START Quoted passage

How do we convert fear into courage? Vulnerability into strength?

Setting our intentions for the event is a good start. Following a very helpful mentoring session, before the recent workshop, I decided to set the following intentions: 1) to connect authentically with the group – 2) to make the presentation as valuable as possible for them – and 3) to try and make it enjoyable for everyone, myself included, by keeping it dynamic and injecting some humour into it.

I also gave myself three permissions: 1) rather than fighting it, I allowed myself to feel nervous – 2) I gave myself permission to make mistakes (perfectionism can be our worst enemy) – and 3) I allowed myself to be seen – to be vulnerable – by sharing with the group the root of my own fear, which stems from childhood bullying.

How we use our body during a talk can have a massive impact on the quality of the delivery of our message, and its subsequent reception. Moving around and even gesticulating freely, as opposed to being stationary or rigid, allows our nervous energy to flow, preventing it from paralysing us.

Rather than avoiding eye contact, we can use it to help us connect and engage with the audience.

When speaking in public, fear can trigger various coping mechanisms; one of these is feigning confidence, which can result in apparent overconfidence and arrogance. This will alienate the listeners and in turn increase our sense of threat and isolation. Instead, we ought to embrace our vulnerability.

Giving a talk should not be seen as a finishing line, but as part of the wider learning process. Making mistakes is not just normal – it is necessary: there is no learning without failure. If we truly understand and accept this, we’ll be able to move on much more quickly from any mistake we happen to make.

And let’s remember that there’s no courage – only recklessness – without fear. Being brave and being scared – strong and vulnerable – are two sides of the same coin.

END Quoted passage

# Work instructions:
- 1) List the three permissions that the author of the public speaking text gave themselves.
- 2) According to the public speaking text, what does the author's own fear stem from?

START Extracted material

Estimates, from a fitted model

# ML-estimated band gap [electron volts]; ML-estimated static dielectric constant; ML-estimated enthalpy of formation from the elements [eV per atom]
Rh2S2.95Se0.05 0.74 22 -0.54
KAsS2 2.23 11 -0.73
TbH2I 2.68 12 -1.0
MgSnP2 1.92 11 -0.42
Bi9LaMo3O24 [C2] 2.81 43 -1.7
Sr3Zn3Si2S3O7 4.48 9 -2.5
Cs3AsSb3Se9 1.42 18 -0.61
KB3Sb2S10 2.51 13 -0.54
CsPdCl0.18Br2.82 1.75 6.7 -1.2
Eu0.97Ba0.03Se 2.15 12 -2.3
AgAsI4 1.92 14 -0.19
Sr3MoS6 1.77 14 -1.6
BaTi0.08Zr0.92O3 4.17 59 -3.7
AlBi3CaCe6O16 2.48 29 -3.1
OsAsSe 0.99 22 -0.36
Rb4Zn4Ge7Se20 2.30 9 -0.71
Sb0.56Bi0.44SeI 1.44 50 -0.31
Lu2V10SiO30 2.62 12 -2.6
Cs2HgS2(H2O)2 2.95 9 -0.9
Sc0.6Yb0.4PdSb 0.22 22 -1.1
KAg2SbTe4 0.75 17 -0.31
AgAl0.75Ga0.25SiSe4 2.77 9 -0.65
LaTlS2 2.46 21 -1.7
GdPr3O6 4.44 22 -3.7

END Extracted material

# Answers to the exercises:
- 1)
- To feel nervous, rather than fighting it
- To make mistakes
- To be seen – to be vulnerable – by sharing with the group the root of their own fear

- 2) Childhood bullying.